Until now banks in India have been pursuing the policy of “bail-outs”, that is, saving the corporate financiers like Ambanis, Adanis, Essars, etc., by writing off their loans to banks. On the contrary, a bail-in is the reverse of bail-out in which the banks save themselves by grabbing the hard-earned deposits of customers which will further enable the banks to carry on the process of writing off corporate debts ad infinitum and adding to the coffers of the billionaires.

Simply speaking, with the forcible takeover of people’s money by corporate-controlled banks, bail-in is an indirect way of uninterrupted financing of the corporate thugs whose debts to banks euphemistically called “non-performing assets” (NPAs) have reached around 15 lakh crore as of now. Ironically, the news on this bail-in bomb began exactly on November 8, 2017, the first anniversary of Modi’s carpet bombing on Indian people started since November 8, 2016 in the form of Demonetization.

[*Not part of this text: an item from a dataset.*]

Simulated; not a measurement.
{"formula": "K2SrUTe4", "space_group": "P2/m", "property": "effective masses", "method": {"name": "r²SCAN+rVV10 without spin–orbit coupling or phonons, as the bare bands' conductivity masses, averaged over each edge's carriers at 300 K", "program": "The DFT code and BoltzTraP2 26.3.1"}, "notes": ["A carrier's mass is the harmonic mean over directions.", "The distance to the next band is the least at one k-point, among the states within 0.1 eV of the edge.", "A density-of-states mass is that of one band with both spins which would hold as many carriers.", "The moments are held in their order, which a real crystal may have lost at 300 K. Another order, even of nearly the same energy, can halve or double a heavy mass.", "In reality an actinide's 5f bands are much changed by spin–orbit coupling and by correlation, which are left out, so the figures for any edge that is made of them are only a rough guide.", "Coordinates of k are in the reciprocal axes of the conventional cell.", "The remaining notes are on the crystal's structure and ground state.", "A partly filled 5f shell has several states in r²SCAN, and a calculation can end in one that is up to 0.1 eV per atom above the lowest, with another gap and another ranking of the magnetic orders.", "The ground state's moments on uranium are the spins alone, without the orbital moments that spin–orbit coupling brings. The real moments on uranium, and their order, may be quite different, or they may vanish.", "Spin–orbit coupling, which is left out, splits the 5f bands of uranium, and may change the band gap markedly.", "r²SCAN+rVV10 can choose the wrong magnetic order, or give one to a crystal that really has none."], "caution": "Some of these results are doubtful; see the notes after them.", "values": {"electron_mass_mₑ": 3.3, "electron_masses_by_direction_mₑ": {"along b": 1.6, "at 6° from a": 4.0, "at 6° from the normal to the ab plane": 19}, "electron_density_of_states_mass_mₑ": 2.6, "effective_density_of_conduction_states_at_300_K_per_cm3": 1e+20, "conduction_bottom_at": "zone-boundary point k = (0, 0.5, 0)", "distance_to_the_next_conduction_band_of_its_spin_eV": 0.28, "distance_to_the_conduction_bottom_of_the_other_spin_eV": 1.11, "hole_mass_mₑ": 1.1, "hole_masses_by_direction_mₑ": {"along b": 0.4, "at 7° from a": 4.5, "at 7° from the normal to the ab plane": 11}, "hole_density_of_states_mass_mₑ": 1.2, "effective_density_of_valence_states_at_300_K_per_cm3": 3.2e+19, "valence_top_at": "Γ", "distance_to_the_next_valence_band_of_its_spin_eV": 0.37, "distance_to_the_valence_top_of_the_other_spin_eV": 0.56}, "structure": {"cell": {"a": 8.042, "b": 4.644, "c": 8.466, "beta": 108.12}, "sites": [["K", "1a", 0, 0, 0], ["K", "1e", 0.5, 0.5, 0], ["Sr", "1f", 0, 0.5, 0.5], ["U", "1g", 0.5, 0, 0.5], ["Te", "2m", 0.2628, 0, 0.718], ["Te", "2n", 0.2777, 0.5, 0.2858]], "relaxed_in": "r²SCAN+rVV10", "starting_structure": "a calculated one from the Alexandria database"}, "ground_state": {"method": "r²SCAN+rVV10", "program": "dft", "energy_above_hull_meV_per_atom": 8, "magnetic_order": "ferromagnetic"}, "notes_on_the_results": {"notes": ["The gap of these bands, 0.35 eV, is well under HSE06's, 1.54, so their edges may be other states than the real ones, or have other shapes.", "The remaining notes are on the crystal's structure and ground state.", "In r²SCAN+rVV10, a gap as narrow as this crystal's is often half the real one, or less."], "on_the_method": {"known_error": "We have no test on magnets or on bands as narrow as its electrons', whose masses depend strongly on the functional, and whose real carriers often hop as small polarons."}}, "run_times": {"this_property": ["r²SCAN+rVV10 single point with band energies, 6 runs (8 atoms, 288 k-points, spin-polarised): from 39 s (bands at 52 k-points) to 1.7 min (bands at 288 k-points) on 16 vCPUs (Intel Xeon), summing to 6.6 min.", "BoltzTraP2, band interpolation and Boltzmann transport (8 atoms, 5 bands, 814 irreducible k-points): 20 s on 4 vCPUs (AMD EPYC).", "Together these used 1.8 vCPU-hours."]}}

As per the bail-in clause in the FRDI Bill, banks which are at risk due to the periodic repudiation of huge amounts of corporate loans and utter mismanagement can change the structure of their liabilities and rescue themselves by forcibly taking the cash deposited by people. In exchange of cash taken, banks may issue bonds and shares in return which will be locked for years and can therefore be redeemed only after a fixed period of time. Bail-in is an arch-reactionary neoliberal program which the IMF started advocating since the global collapse of banking system in the context of the world-wide ballooning of the speculative bubble and economic slow-down that started in 2007-08 with its origins in the US “sub-prime crisis” and then in the “sovereign debt crisis” of European Union (EU). Since 2008, imperialist powers such as US, EU, China and Japan in the name of “quantitative easing” etc., have pumped trillions worth of public money to banks and finance corporations for bailing them out. More or less similar methods were pursued by other countries also according to their concrete situations.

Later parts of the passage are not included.